Below are the records; copy exactly the stretch from the line containing "1H-CaAlSi [P-6m2], (11-20)" through the line containing "CsK3S6 [Cm] |", both ends included, and nothing else.

***** GIVEN INFORMATION

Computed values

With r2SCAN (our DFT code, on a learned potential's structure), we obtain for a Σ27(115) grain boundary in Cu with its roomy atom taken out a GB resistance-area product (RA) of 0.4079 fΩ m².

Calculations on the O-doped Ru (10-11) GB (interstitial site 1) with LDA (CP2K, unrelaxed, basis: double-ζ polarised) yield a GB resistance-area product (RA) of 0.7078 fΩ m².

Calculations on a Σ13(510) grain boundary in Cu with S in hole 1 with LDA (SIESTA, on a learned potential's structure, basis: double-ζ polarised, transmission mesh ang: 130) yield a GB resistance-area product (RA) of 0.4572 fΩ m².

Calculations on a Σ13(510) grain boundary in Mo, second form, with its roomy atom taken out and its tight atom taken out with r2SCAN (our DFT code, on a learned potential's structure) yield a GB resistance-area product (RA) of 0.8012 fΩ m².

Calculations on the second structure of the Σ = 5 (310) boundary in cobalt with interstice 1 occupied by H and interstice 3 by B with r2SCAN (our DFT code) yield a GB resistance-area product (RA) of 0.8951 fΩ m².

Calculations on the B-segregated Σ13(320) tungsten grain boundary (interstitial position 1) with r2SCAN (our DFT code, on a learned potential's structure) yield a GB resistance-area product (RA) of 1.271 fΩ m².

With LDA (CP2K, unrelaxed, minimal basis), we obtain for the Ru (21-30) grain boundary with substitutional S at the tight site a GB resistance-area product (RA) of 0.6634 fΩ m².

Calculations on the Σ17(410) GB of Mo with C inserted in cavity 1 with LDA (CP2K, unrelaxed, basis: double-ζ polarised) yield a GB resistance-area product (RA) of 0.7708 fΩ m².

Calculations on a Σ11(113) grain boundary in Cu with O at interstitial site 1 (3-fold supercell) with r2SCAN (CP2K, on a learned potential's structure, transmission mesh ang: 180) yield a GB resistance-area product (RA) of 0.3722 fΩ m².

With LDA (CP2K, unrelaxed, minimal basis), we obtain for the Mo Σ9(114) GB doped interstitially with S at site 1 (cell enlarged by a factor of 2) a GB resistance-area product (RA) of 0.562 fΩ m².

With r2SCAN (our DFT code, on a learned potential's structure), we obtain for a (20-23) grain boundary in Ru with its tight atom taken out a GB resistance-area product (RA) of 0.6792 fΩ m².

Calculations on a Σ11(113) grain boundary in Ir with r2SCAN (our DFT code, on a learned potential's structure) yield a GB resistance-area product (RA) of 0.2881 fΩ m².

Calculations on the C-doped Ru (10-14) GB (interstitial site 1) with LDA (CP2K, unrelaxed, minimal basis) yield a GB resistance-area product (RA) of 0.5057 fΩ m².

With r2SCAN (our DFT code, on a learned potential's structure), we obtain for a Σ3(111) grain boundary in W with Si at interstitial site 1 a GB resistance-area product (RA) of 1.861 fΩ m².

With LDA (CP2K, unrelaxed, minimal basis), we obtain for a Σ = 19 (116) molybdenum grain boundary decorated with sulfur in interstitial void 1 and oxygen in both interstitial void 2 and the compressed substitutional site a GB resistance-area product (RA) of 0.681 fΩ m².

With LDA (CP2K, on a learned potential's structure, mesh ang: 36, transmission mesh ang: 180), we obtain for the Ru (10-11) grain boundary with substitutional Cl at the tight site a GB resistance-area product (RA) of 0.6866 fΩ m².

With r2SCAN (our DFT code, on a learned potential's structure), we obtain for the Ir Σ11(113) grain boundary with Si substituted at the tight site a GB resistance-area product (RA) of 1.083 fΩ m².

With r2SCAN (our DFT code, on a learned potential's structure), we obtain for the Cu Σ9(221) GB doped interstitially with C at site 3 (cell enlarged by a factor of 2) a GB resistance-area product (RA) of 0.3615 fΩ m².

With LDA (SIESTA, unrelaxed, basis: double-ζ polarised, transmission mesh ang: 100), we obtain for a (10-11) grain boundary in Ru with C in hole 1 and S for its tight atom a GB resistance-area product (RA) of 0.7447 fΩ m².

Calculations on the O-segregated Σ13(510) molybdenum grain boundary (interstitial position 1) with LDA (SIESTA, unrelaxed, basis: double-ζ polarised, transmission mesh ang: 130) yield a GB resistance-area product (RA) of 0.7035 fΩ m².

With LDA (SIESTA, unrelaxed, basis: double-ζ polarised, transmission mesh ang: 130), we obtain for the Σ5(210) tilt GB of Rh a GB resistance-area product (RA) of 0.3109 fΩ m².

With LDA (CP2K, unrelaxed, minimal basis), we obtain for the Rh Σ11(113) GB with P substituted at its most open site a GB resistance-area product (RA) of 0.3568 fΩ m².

**********
***** GIVEN INFORMATION

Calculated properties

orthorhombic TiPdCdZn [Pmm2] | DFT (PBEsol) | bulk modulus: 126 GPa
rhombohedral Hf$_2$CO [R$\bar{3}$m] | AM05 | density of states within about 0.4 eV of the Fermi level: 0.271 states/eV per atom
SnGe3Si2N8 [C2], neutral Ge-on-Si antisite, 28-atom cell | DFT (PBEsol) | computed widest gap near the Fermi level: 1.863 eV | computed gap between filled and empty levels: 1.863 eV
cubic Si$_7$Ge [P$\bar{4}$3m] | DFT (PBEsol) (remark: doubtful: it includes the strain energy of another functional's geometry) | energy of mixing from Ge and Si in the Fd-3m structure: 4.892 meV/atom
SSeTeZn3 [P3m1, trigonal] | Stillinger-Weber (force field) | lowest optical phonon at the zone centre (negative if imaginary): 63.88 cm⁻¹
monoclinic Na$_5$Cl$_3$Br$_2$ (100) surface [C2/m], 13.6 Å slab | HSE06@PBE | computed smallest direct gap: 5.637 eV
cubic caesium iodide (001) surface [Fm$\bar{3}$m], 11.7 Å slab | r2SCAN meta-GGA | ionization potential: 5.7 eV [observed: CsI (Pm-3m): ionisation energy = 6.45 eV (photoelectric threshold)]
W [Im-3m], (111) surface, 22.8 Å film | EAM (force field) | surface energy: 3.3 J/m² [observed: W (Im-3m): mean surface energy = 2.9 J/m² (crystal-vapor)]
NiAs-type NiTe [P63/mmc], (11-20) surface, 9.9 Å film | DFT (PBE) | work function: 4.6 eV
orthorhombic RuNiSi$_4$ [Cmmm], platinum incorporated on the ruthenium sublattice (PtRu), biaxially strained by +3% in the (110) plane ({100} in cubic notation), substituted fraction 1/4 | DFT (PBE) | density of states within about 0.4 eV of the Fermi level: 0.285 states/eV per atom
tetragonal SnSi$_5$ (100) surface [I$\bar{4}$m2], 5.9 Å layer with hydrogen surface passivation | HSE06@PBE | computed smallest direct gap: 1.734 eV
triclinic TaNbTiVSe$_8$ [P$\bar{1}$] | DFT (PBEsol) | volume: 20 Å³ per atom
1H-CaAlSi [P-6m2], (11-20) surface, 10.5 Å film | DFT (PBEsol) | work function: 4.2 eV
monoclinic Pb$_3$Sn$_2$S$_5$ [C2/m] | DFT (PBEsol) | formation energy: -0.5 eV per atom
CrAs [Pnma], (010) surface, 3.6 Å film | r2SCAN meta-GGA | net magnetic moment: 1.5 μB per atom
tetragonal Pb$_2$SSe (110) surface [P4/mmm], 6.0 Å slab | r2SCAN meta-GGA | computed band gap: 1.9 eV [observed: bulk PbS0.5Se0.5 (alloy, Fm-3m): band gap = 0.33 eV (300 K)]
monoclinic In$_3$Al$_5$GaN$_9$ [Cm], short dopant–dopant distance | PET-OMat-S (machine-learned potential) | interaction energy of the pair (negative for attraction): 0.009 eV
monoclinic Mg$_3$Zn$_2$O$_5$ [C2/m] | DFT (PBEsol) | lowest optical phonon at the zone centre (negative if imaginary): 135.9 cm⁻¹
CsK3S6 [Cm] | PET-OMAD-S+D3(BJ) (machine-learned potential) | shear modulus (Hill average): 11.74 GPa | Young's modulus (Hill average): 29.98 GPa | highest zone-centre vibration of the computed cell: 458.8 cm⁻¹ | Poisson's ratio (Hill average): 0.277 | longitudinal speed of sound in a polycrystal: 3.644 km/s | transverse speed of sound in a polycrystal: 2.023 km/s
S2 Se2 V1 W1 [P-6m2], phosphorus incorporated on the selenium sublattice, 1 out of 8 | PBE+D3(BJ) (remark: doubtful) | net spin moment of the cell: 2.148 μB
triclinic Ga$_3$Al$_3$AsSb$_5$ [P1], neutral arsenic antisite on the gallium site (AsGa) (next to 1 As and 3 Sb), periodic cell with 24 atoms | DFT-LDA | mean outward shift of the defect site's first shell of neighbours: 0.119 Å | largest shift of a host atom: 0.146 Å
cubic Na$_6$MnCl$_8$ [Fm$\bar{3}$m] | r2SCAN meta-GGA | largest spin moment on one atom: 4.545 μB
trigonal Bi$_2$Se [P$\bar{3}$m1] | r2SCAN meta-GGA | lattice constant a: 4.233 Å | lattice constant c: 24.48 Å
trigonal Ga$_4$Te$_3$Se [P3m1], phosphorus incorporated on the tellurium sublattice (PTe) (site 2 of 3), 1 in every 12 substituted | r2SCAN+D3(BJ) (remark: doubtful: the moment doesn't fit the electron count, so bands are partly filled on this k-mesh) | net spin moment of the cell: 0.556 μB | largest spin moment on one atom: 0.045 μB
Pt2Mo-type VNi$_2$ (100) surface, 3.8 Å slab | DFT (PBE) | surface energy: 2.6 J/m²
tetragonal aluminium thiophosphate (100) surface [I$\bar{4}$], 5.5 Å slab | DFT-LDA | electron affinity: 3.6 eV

**********
***** GIVEN INFORMATION

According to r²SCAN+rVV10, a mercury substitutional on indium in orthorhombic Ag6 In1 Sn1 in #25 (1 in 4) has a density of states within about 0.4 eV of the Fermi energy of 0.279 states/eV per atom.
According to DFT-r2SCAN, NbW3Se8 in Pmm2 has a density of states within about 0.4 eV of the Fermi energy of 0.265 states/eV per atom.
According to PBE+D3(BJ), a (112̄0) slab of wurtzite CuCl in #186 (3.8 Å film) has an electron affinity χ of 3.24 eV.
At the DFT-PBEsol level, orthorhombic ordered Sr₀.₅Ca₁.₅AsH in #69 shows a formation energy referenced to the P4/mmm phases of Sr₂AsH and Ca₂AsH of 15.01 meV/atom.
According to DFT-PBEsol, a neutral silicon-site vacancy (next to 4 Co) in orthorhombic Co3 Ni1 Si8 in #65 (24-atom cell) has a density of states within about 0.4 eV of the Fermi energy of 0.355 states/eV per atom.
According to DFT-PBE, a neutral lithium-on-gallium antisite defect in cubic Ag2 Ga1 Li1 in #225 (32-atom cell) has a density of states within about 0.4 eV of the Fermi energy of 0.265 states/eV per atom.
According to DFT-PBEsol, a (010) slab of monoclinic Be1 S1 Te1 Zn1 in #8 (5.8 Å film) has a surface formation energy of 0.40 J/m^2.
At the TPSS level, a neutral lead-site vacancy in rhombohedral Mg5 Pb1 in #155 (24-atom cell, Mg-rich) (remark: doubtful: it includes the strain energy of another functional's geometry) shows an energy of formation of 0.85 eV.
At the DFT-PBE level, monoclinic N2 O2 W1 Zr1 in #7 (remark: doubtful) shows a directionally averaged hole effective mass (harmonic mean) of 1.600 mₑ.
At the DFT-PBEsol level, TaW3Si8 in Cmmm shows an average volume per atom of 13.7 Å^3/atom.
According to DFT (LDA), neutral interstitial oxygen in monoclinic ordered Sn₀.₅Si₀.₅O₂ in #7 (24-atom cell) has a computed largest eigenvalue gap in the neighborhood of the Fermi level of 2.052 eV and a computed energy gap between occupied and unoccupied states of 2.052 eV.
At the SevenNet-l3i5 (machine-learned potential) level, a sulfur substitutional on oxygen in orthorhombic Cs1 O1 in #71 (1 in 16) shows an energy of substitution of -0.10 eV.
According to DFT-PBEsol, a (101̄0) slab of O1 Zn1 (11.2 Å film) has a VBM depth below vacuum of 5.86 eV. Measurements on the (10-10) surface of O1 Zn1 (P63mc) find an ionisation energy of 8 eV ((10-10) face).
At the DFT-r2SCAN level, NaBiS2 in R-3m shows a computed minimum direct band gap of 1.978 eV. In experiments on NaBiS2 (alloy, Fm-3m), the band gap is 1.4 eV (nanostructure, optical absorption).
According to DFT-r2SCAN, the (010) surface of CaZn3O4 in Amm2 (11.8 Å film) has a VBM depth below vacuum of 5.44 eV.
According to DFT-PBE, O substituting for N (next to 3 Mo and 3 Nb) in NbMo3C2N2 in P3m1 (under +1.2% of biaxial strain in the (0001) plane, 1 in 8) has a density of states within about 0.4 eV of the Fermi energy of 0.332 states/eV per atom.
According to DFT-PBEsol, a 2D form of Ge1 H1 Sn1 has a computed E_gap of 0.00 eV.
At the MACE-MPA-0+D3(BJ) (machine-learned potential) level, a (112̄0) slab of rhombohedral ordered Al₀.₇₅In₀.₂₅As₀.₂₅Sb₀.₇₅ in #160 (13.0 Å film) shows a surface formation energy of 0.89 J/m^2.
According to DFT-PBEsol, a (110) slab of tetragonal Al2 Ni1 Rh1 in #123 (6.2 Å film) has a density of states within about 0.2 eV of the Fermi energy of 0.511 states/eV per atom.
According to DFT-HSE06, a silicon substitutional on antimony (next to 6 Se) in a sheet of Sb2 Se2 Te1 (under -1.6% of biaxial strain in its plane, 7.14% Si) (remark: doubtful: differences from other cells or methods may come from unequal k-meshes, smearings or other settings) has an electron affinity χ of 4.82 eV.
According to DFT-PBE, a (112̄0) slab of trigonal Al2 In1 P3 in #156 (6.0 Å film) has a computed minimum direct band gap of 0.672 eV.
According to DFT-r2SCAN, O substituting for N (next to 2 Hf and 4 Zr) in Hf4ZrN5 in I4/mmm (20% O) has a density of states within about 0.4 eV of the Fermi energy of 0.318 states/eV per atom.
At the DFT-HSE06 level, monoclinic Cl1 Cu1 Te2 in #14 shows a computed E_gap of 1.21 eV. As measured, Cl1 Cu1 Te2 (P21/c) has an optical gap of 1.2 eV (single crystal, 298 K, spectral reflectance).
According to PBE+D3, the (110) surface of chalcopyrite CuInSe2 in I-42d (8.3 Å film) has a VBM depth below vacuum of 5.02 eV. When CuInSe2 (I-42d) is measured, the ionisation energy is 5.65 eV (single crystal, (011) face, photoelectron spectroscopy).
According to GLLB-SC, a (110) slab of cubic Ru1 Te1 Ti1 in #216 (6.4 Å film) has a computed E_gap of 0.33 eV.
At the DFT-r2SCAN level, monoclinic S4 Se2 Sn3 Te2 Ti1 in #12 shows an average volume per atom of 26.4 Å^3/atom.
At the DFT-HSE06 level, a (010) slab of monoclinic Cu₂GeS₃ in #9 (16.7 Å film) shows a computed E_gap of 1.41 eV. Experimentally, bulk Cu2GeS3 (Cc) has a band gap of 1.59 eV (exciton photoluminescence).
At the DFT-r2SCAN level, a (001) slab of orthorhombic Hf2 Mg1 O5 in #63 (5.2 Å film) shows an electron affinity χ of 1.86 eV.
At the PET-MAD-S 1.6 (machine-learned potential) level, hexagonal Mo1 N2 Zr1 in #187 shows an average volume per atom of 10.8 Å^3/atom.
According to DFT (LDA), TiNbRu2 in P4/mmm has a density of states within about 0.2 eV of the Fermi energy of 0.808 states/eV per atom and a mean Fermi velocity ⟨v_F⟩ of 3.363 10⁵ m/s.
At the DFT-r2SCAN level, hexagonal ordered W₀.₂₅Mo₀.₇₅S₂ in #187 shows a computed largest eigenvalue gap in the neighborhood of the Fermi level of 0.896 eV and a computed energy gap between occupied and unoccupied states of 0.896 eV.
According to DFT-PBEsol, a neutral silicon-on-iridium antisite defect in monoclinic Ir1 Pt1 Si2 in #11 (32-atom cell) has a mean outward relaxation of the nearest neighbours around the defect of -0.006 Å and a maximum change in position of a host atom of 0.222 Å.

**********

YOUR RESPONSE =>
1H-CaAlSi [P-6m2], (11-20) surface, 10.5 Å film | DFT (PBEsol) | work function: 4.2 eV
monoclinic Pb$_3$Sn$_2$S$_5$ [C2/m] | DFT (PBEsol) | formation energy: -0.5 eV per atom
CrAs [Pnma], (010) surface, 3.6 Å film | r2SCAN meta-GGA | net magnetic moment: 1.5 μB per atom
tetragonal Pb$_2$SSe (110) surface [P4/mmm], 6.0 Å slab | r2SCAN meta-GGA | computed band gap: 1.9 eV [observed: bulk PbS0.5Se0.5 (alloy, Fm-3m): band gap = 0.33 eV (300 K)]
monoclinic In$_3$Al$_5$GaN$_9$ [Cm], short dopant–dopant distance | PET-OMat-S (machine-learned potential) | interaction energy of the pair (negative for attraction): 0.009 eV
monoclinic Mg$_3$Zn$_2$O$_5$ [C2/m] | DFT (PBEsol) | lowest optical phonon at the zone centre (negative if imaginary): 135.9 cm⁻¹
CsK3S6 [Cm] | PET-OMAD-S+D3(BJ) (machine-learned potential) | shear modulus (Hill average): 11.74 GPa | Young's modulus (Hill average): 29.98 GPa | highest zone-centre vibration of the computed cell: 458.8 cm⁻¹ | Poisson's ratio (Hill average): 0.277 | longitudinal speed of sound in a polycrystal: 3.644 km/s | transverse speed of sound in a polycrystal: 2.023 km/s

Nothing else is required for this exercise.